Figure 1. Evolution of the moons’ semi-major axes over time due to tidal dissipation inside Saturn.

The color-coding for each moon is indicated by moon initials (R=Rhea, D=Dione, T=Tethys, E=Enceladus, M=Mimas) to the right of panel (e). Tides result in transfer of angular momentum from fast-spinning Saturn into the moons’ orbits, increasing semi-major axes at a rate inversely proportional to the tidal Q of Saturn (second term in equation 4). Semi-major axes are shown as a function of time for five initial values of Saturn’s Q, all decreasing linearly to 2452.8 at the present day.

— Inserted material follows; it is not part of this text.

0.4576, 0.4808], ["O", 0.4682, 0.3414, 0.3467], ["O", 0.5434, 0.403, 0.7924], ["O", 0.3222, 0.921, 0.3704], ["Ga", 0.8687, 0.1269, 0.813], ["O", 0.1058, 0.6626, 0.3489], ["O", 0.7035, 0.2283, 0.6294], ["N", 0.1315, 0.9622, 0.764], ["Ga", 0.1119, 0.1022, 0.7674], ["O", 0.8558, 0.3142, 0.5229], ["O", 0.9616, 0.4893, 0.7107], ["O", 0.4921, 0.8538, 0.8109], ["O", 0.46, 0.0622, 0.4445], ["O", 0.5781, 0.948, 0.3819], ["O", 0.0884, 0.4111, 0.559], ["O", 0.8694, 0.4525, 0.601], ["Ga", 0.5129, 0.1713, 0.4968], ["O", 0.099, 0.5407, 0.8062], ["O", 0.9539, 0.2806, 0.7764], ["O", 0.4707, 0.2431, 0.7191], ["O", 0.6905, 0.7807, 0.4042], ["Ga", 0.298, 0.4171, 0.7534], ["Ga", 0.9715, 0.8031, 0.6212], ["O", 0.771, 0.9704, 0.6578], ["O", 0.9058, 0.4719, 0.2101], ["O", 0.7863, 0.0005, 0.7643], ["H", 0.0409, 0.2471, 0.2684], ["H", 0.4304, 0.7855, 0.292], ["H", 0.9248, 0.8704, 0.2479], ["H", 0.2559, 0.8779, 0.2318], ["H", 0.8946, 0.2467, 0.905], ["H", 0.4521, 0.0362, 0.8782], ["H", 0.309, 0.1875, 0.8913], ["H", 0.6743, 0.3035, 0.921]]}, "structure_after_r2scan": {"lattice_angstrom": [[12.271, 0.0, 0.0], [-6.135, 10.627, 0.0], [0.0, 0.0, 26.756]], "sites_fractional": [["Mo", 0.0772, 0.6208, 0.0656], ["Te", 0.7573, 0.3003, 0.007], ["Te", 0.7537, 0.2962, 0.1266], ["Mo", 0.2592, 0.9836, 0.0648], ["Te", 0.9242, 0.6357, 0.9963], ["Te", 0.9276, 0.6411, 0.1349], ["Mo", 0.0804, 0.122, 0.0654], ["Te", 0.7574, 0.8011, 0.0037], ["Te", 0.7591, 0.8016, 0.1274], ["Mo", 0.2608, 0.483, 0.0658], ["Te", 0.9267, 0.1343, 0.9961], ["Te", 0.9272, 0.1351, 0.1356], ["Mo", 0.4408, 0.8005, 0.0647], ["Te", 0.0928, 0.4688, 0.9957], ["Te", 0.0925, 0.4671, 0.1337], ["Mo", 0.4428, 0.3018, 0.0667], ["Te", 0.0928, 0.9695, 0.9947], ["Te", 0.0933,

These simplified models are used to determine appropriate starting moon semi-major axes or formation times for each starting Q. These are not fully accurate because moon-moon and moon-ring interactions are neglected; so is tidal dissipation inside the moons. Accounting for interactions between Enceladus and the present-day ring would result in minimum initial Q ≿ 80000 (rather than Q ≿ 50000; panel c) for Enceladus to be primordial. The curves are overlain on color bands depicting Saturn and its rings. Major mean-motion resonances (j: j + k for j ≤ 5 and k ≤ 3) are indicated; those already present in panels to the left are grayed out and not all named.